Same strategy. Same data. Two contracts. One delivers $1,118 per contract per year. The other delivers $425. We picked the smaller one — here's why.
MNQ edge
$1,118 / yr
MES edge
$425 / yr
Win rate
64% (both)
Profit factor
1.93 (both)
The question
Same strategy, same window, same rules. Run it on MES (Micro E-mini S&P 500) and run it on MNQ (Micro E-mini Nasdaq). Which one pays better per dollar at risk?
The instinct says MES — bigger underlying, more liquidity, lower spread. The data says the opposite, and the gap is wider than we expected.

The contracts
Both are micro futures. Both clear through the same exchange. The math that separates them comes down to point value and how much an average move is worth.
- MES — point value $5. A four-point move (a typical small target) is $20 per contract. Tick size is 0.25 pts ($1.25/tick).
- MNQ — point value $2. But the Nasdaq's average minute range is roughly five times the S&P's, so a comparable move is more like 20–30 points — $40 to $60 per contract. Tick size is 0.25 pts ($0.50/tick).
Read that twice. MNQ's point value is smaller, but the moves are bigger. What matters is per-dollar-of-risk return, not nominal point value.

The backtest
Seven years of front-month continuous data, the full V_FINAL strategy spec — A+ tier sniper trades plus the T2 confluence workhorse, with daily circuit breakers, the 12:30 PM hard cut, and the day-of-week filters all on. Slippage modeled at 0.5 pts round-trip. Commissions accurate to TradeStation's 2026 rates ($1.50/MES, $0.50/MNQ round-trip).
Account $25K
$2,350 / yr
MNQ at 2 contracts A+
Account $50K
$5,725 / yr
MNQ at 5 contracts A+
Account $50K+
$11,170 / yr
MNQ at 10 contracts A+
Same on MES
$425 / contract
Per year, after costs
That's a clean 2.6× ratio per dollar of risk. The MNQ contract delivers more dollar P&L per dollar at risk than the MES contract — even though MES feels safer because the point value is smaller.


Why the gap exists
Two reasons. First, the average true range on MNQ is meaningfully wider than on MES, which means the same fixed-point stop is a smaller fraction of typical noise on MNQ — you get stopped out less. Second, the same target threshold (in points) on MNQ translates to more dollars per contract per win, because the noise that the win has to beat is denominated in the same wider moves.

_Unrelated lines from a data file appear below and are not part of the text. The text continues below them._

hexagonal Mo₄TcP₅ (space group No. 187)
functional: PBEsol
formation energy: -0.73 eV/atom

{"formula": "trigonal In₂NP", "sg": "P-3m1, #164", "xc": "r2SCAN+rVV10", "mean atomic volume [A^3/atom]": 16.6}
{"formula": "Au3Ag4In5", "sg": "Cm", "case": "-2.25% biaxial strain in the (010) plane, other dimensions held", "xc": "DFT-r2SCAN", "remark": "doubtful", "total energy per atom referenced to zero strain [meV per atom]": 12.73}
{"formula": "orthorhombic NbW", "sg": "Cmmm, #65", "case": "-0.75% uniaxial strain along [010]", "xc": "DFT-PBE", "lowest q = 0 optical phonon frequency ν_opt (minus sign if imaginary) [cm⁻¹]": 160.4}
{"formula": "trigonal GaAlNAs", "sg": "P3m1, #156", "case": "-2.4% biaxial strain in the (0001) plane", "xc": "DFT (LDA)", "electronic density of states near the Fermi level (within about 0.2 eV) [states/eV per atom]": 0.169}
{"formula": "cubic Ni₄N", "case": "+1% biaxial strain in the (110) plane, other dimensions held", "xc": "LDA (VWN)", "electronic density of states near the Fermi level (within about 0.2 eV) [states/eV per atom]": 1.606, "spin polarisation near the Fermi level [%]": -42.23, "maximum spin magnetic moment on a single atom [μ_B]": 0.609}
{"formula": "WZ InP", "case": "+2% uniaxial strain along [0001]", "experimental value": "InP (P63mc): a = 4.142, c = 6.801 Å (nanostructure, X-ray diffraction); unstrained InP (F-43m): density = 4.8 g/cm³ (given as specific gravity)", "xc": "DFT-r2SCAN", "lattice constant a [Å]": 4.152, "cell parameter along the c axis [Å]": 6.982, "mass density [g/cm3]": 4.645, "mean nearest-neighbor separation [Å]": 2.561, "shortest center-to-vertex distance in the In coordination polyhedron [Å]": 2.561, "d_max from In to its first coordination shell [Å]": 2.590}
{"formula": "monoclinic ordered Ge₀.₇₅Si₀.₂₅", "sg": "Cm, #8", "xc": "GFN1-xTB (tight binding)", "Voigt–Reuss–Hill shear modulus [GPa]": 36.98, "aggregate Young's modulus Y (VRH) [GPa]": 94.86, "Voigt-Reuss-Hill Poisson ratio ν_VRH": 0.283, "Vickers hardness predicted by an empirical model [GPa]": 5.584, "polycrystalline longitudinal sound velocity [km s⁻¹]": 5.326, "polycrystalline transverse sound velocity [km s⁻¹]": 2.932}
{"formula": "tetragonal Sr₂NbTiO₆", "sg": "P4/mmm, #123", "case": "+4.5% biaxial strain in the (100) plane", "xc": "PET-OMAD-S (machine-learned potential)", "total energy per atom referenced to zero strain [meV per atom]": 53.71, "average in-plane stress (tensile positive) [GPa]": 14.08}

DFT results

Crystal & Space group & Method & Remark & ΔH_mix relative to Nb2WSe6 (C2/m) and Nb2WS6 (C2/m) [meV atom⁻¹] \\
\hline
Nb2WSeS5 & Cm & PET-MAD-S 1.6 (machine-learned potential) & doubtful: it includes the strain energy of another functional's geometry & 2.065 \\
First-principles data

According to r²SCAN, trigonal YTi3Fe6Co2 [P3m1] has a calculated density of 6.77 g/cm^3, an energy above the convex hull of competing phases of 72 meV per atom, a cohesive energy per atom of 4.78 eV atom⁻¹ and a DOS(E_F) of 0.66 per eV per atom.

First-principles data

isolated slab with 4 metal-atom layers built from bulk ferroelectric Pca21 HfO<sub>2</sub> in the (111) orientation, bulk polarization along c, pristine surfaces
functional: r²SCAN+rVV10
remark: not checked against measurements; the k-mesh can miss a band edge
EA (bulk band edge, positive polar face): 1.54 eV
E<sub>ea</sub> relative to the bulk conduction-band edge (negatively polarised face): 3.30 eV

gas-phase ion-pair formation e⁻ + Hdmap → CH2NMe2⁺ + CH3CHOH⁻ + e⁻, parent molecule: 1-dimethylamino-2-propanol
functional: CCSD(T)//ωB97X-D3(BJ)
remark: not checked against measurements
thermochemical onset at 0 K: 9.14 eV

Nb,N-codoped t-HfO<sub>2</sub> (P42/nmc) with 3.12% Nb on the cation sublattice and 1.56% N on the anion sublattice, fully relaxed Hf<sub>31</sub>NbO<sub>63</sub>N supercell, one special quasi-random structure
functional: GGA-PBEsol
remark: the same calculation in r2SCAN+rVV10 missed its lab check; functionals disagree widely
direction-averaged clamped-strain static permittivity: 84.6
lowest principal low-frequency permittivity at constant strain, electronic plus ionic: 18.4
middle eigenvalue of the static dielectric tensor at fixed strain: 108.6
maximum principal value of the clamped static dielectric tensor (constant strain): 126.9

the gas-phase ligand exchange TaBr5 + AlCl3 → TaBr4Cl + AlBrCl2
functional: collision-limit rate theory on PBE0-D3(BJ)//ωB97X-D3(BJ)
remark: not checked against measurements; no saddle was found, and the real rate may be far lower
log10 k<sub>∞</sub> at 100 °C (upper limit, k<sub>∞</sub> in cm³ molecule⁻¹ s⁻¹): -9.7
log10 k<sub>∞</sub> at 200 °C (upper limit, k<sub>∞</sub> in cm³ molecule⁻¹ s⁻¹): -9.7
log10 k<sub>∞</sub> at 300 °C (upper limit, k<sub>∞</sub> in cm³ molecule⁻¹ s⁻¹): -9.6
log10 k<sub>∞</sub> at 400 °C (upper limit, k<sub>∞</sub> in cm³ molecule⁻¹ s⁻¹): -9.6

amorphous In-Ga-Zn-O (In:Ga:Zn = 5:1:3), In atom (neighbours O at 2.11, 2.17, 2.17, 2.18, 2.29 and 2.32 Å; nearest metal Zn at 3.25 Å; 5.1 Å from the defect) at an O vacancy (charge +1; the missing O was bonded to 3 In and 1 Zn; nearest metals In at 1.9 Å, In at 2.1 Å, In at 2.7 Å, Zn at 2.7 Å and In at 3.6 Å)
functional: r²SCAN
remark: a learned potential made the glass; it may ionize in a larger cell; this form is never the stable one in HSE06
spin-up minus spin-down s-electron count in the atomic PAW sphere: 0.003 electrons
p component of the local spin magnetization in the PAW sphere: 0.001 electrons
atomic d spin population ρ<sub>d</sub> within the PAW radius: 0.001 electrons

gas-phase dissociative ionization e⁻ + MoEtCl → MoCl + C2H5⁺ + 2 e⁻
functional: PBE0-D3(BJ)//ωB97X-D3(BJ)
remark: not checked against measurements
thermochemical onset at 0 K: 10.62 eV

gas-phase reaction IrCp(C2Me2)(CO) → IrCp(CO) + butyne, C2Me2: 2-butyne, butyne: 2-butyne
functional: a collision-limit estimate on ωB97M-V//PBE0-D3(BJ)
remark: not checked against measurements; a ground state's spin is unsure
upper-bound log10 k(p→∞) at 200 °C, with k in s⁻¹: -5.7
upper-bound log10 k(p→∞) at 300 °C, with k in s⁻¹: -1.3
upper-bound log10 k(p→∞) at 400 °C, with k in s⁻¹: 1.8

amorphous InGaZnO4 (cooled at 3 K/ps), O atom (bonded to 2 In and 2 Ga; 2.75 Å from the defect) at interstitial H (charge -1; as H on metal; nearest metals Ga at 1.7 Å, Zn at 1.8 Å, Ga at 2.5 Å, In at 2.9 Å and In at 3.2 Å)
functional: HSE06 on r²SCAN geometries
remark: such values missed their lab check; a learned potential made the glass; usually not the lowest form at this charge
¹⁷O quadrupolar coupling constant C_Q: -1.05 MHz

amorphous Si2N2O, reaction Si-N + HF → Si-F + H-N of one molecule with one Si-N bond, at one 1.63 Å bond picked for a low transition state, with the attacked Si bonded to 3 N and 1 O, and the leaving N to 2 Si at an angle of 126° to the bond
functional: PBE0-D3(BJ) on r²SCAN+rVV10 geometries
remark: a learned potential made the glass
calculated band gap at Γ of the host cell before the molecule is added: 4.96 eV

F substituting for one Ni atom at a depth of 3.8 Å in Si-terminated NiSi<sub>2</sub>(111), optimized geometry has F off its nominal site
functional: BEEF-vdW on rescaled rev-vdW-DF2 geometries
remark: the same calculation in rev-vdW-DF2 missed its lab check on pure metals
E<sub>sub</sub> (F from HF(g) − ½ H<sub>2</sub>(g), Ni to FM bulk Ni): 3.22 eV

MES feels safer because a 4-point stop is “only $20.” But $20 is a larger fraction of a typical MES candle than $50 is of a typical MNQ candle. Risk isn't measured in dollars. It's measured in noise.
What we picked, and what it means
The desk runs MNQ-first. MES is included in the framework — anyone with a smaller account or who already has an open MES contract can run the same strategy on it — but we wouldn't recommend it as the primary instrument. The math doesn't favor it.
One important caveat: the same strategy run on both contracts simultaneously is a mistake we don't make. Nasdaq and S&P 500 futures are roughly 95% correlated intraday — running the strategy on both at the same time is a sizing trap, not a diversification benefit. Pick one per session.